Archive for July 25th, 2022

The Risen Lord


Written by Shirley C. Guthrie, Jr., (1927-2004), a Presbyterian minister and professor of Systematic Theology. This is an excerpt from his book “Christian Doctrine.”

In the past the church often made the cross the center of its faith. Calvin and the Westminster Confession, for instance, gave careful attention to the meaning of Jesus’ reconciling death for us, but only very briefly discussed the resurrection. Having for a time rejected such a one-sided emphasis on Jesus’ death, contemporary theology has “rediscovered” a theology of the cross and found new meaning in it. In face of the tragic suffering of so many people in the modern world, especially those who are poor and oppressed, the gospel is the good news of a suffering, crucified Jesus—and therefore a suffering, crucified God—who is present in self-giving love with suffering people to stand with and for and by them in their suffering.
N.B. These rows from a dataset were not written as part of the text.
{"formula": "otherwise H-covered Si(001)-2×1 with rebonded SB steps", "case": "reaction Si3H8(g) → Si2H5* + SiH3* (dissociative adsorption) at the two atoms of the upper terrace's last dimer (bare Si and bare Si), 4.73 nm² cell", "xc": "transition-state theory on HSE06-D3(BJ)//r2SCAN+rVV10", "remark": "r2SCAN+rVV10 missed its lab check on barriers", "log10 of the rate constant of crossing the barrier in s⁻¹ (from the adsorbed state, 800 °C)": 9.6, "log10 of the rate constant of crossing the barrier in s⁻¹ (from the adsorbed state, 1000 °C)": 10.0}
{"formula": "α-cristobalite SiO₂(101) surface with a single-silanol density of 4.9 nm⁻²", "case": "reaction O-Sn(NMe2)3* → O-Sn(NMe2)(NMeCH2)* + HNMe2 (hydrogen transfer between ligands; following O-H* + Sn(NMe2)4 → O-Sn(NMe2)3* + HNMe2; the grafted Sn is bonded to one O of the surface), surface supercell of 1.63 nm²", "xc": "transition-state theory on RPBE//r2SCAN+rVV10", "remark": "not checked against measurements; a lower path may exist", "log10 of the rate constant of crossing the barrier in s⁻¹ (100 °C)": -15.5, "log10 of the rate constant of crossing the barrier in s⁻¹ (200 °C)": -9.6, "log10 of the rate constant of crossing the barrier in s⁻¹ (300 °C)": -5.8, "log10 of the rate constant of crossing the barrier in s⁻¹ (400 °C)": -3.1}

Computed values

1. SnHgS2 (R-3m), at 1.5 GPa: r²SCAN+rVV10 DOS near E_F (about ±0.2 eV) 0.335 states/eV per atom, ⟨v_F⟩ 5.594 10⁵ m/s
2. TaTiVMo₅ intermetallic (I4mm): LDA DOS near E_F (about ±0.2 eV) 0.674 states/eV per atom
3. MnAgGa₂Te₄ (manganese silver gallium telluride) (I-42m): LDA DOS near E_F (about ±0.2 eV) 0.365 states/eV per atom, spin polarization near the Fermi level -76.60 %, maximum site-projected spin moment 3.704 μ_B
4. MgSn₂P₂ (magnesium tin phosphide) (R-3m): HSE06 DOS near E_F (about ±0.2 eV) 0.253 states/eV per atom
5. Pd₃TeSe₅ (R3): r²SCAN+D3(BJ) DOS near E_F (about ±0.2 eV) 0.401 states/eV per atom
6. ZrIr₆Al intermetallic (P4/mmm), uniaxially strained by +2% along [001], zero transverse strain: vdW-DF-cx DOS near E_F (about ±0.2 eV) 0.905 states/eV per atom
7. TiTaCu₅Pt intermetallic (Pmm2), -2.4% (001) biaxial strain: PBEsol DOS near E_F (about ±0.2 eV) 0.653 states/eV per atom, ΔE vs. the undeformed cell 12.68 meV atom⁻¹, ⟨σ_∥⟩ (tension positive) -6.588 GPa
8. FeSi-type chromium monogermanide, -1.5% uniaxial deformation along [111]: N12 DOS near E_F (about ±0.2 eV) 1.067 states/eV per atom, spin polarization near the Fermi level 24.31 %, maximum site-projected spin moment 0.682 μ_B
9. NaTiS2 (P-3m1), at 5 GPa: HSE06 DOS near E_F (about ±0.2 eV) 0.440 states/eV per atom, ⟨v_F⟩ 4.333 10⁵ m/s
10. Ag6Cu (R-3): vdW-DF3-opt1 DOS near E_F (about ±0.2 eV) 0.265 states/eV per atom
11. BaSrCdLaTe₄ (P2/m): MS0 DOS near E_F (about ±0.2 eV) 0.547 states/eV per atom
12. fluorite-type PtSn2 (Fm-3m), +1.5% biaxial strain in the (111) plane, other dimensions held: optB88-vdW DOS near E_F (about ±0.2 eV) 0.394 states/eV per atom, ⟨v_F⟩ 8.731 10⁵ m/s, ΔE vs. the undeformed cell 6.280 meV atom⁻¹, ⟨σ_∥⟩ (tension positive) 2.737 GPa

Both the classical and contemporary emphases on the significance of Jesus’ suffering and death are indispensable for a genuinely biblical and realistic understanding of the Christian faith. But the cross is an appropriate symbol for Christians only if it is an empty cross. The foundation, center, and goal of Christian faith is not suffering and death but new life, not tragedy but victory beyond tragedy. Christian faith is faith in a Suffering Servant who is and will be risen Lord. The God we meet in Christ is indeed a God of self-giving, suffering love, but also a God of powerful, liberating love. To be a Christian is not just to experience the forgiving grace of God for sinful people; it is to experience the renewing grace of God that empowers them to get up and move out of their sinfulness into active, joyful service of God and fellow human beings. To be a Christian is not just to expect the presence of God in the depths of our own and other’s suffering; it is to expect the active work of God in our individual lives, in the church, and in the world to create a new humanity in a new world in which the life, justice, and peace of the kingdom will finally triumph over the powers of sin, evil, suffering, injustice, and death. Why is this so? He is risen! That is the first and last word about what it means to believe and live as Christians. The resurrection of Christ is the one event in history that gives meaning to all of history, including our own.


Written by Rachel Olsen, a contemporary author.

Dear Lord, may I realize afresh today what Your death and resurrection mean for me. Forgiveness, freedom, and the ability to walk with You through this fallen world into eternity. May I always find my satisfaction in You and Your willingness to offer Yourself to me. In Jesus’ Name, Amen.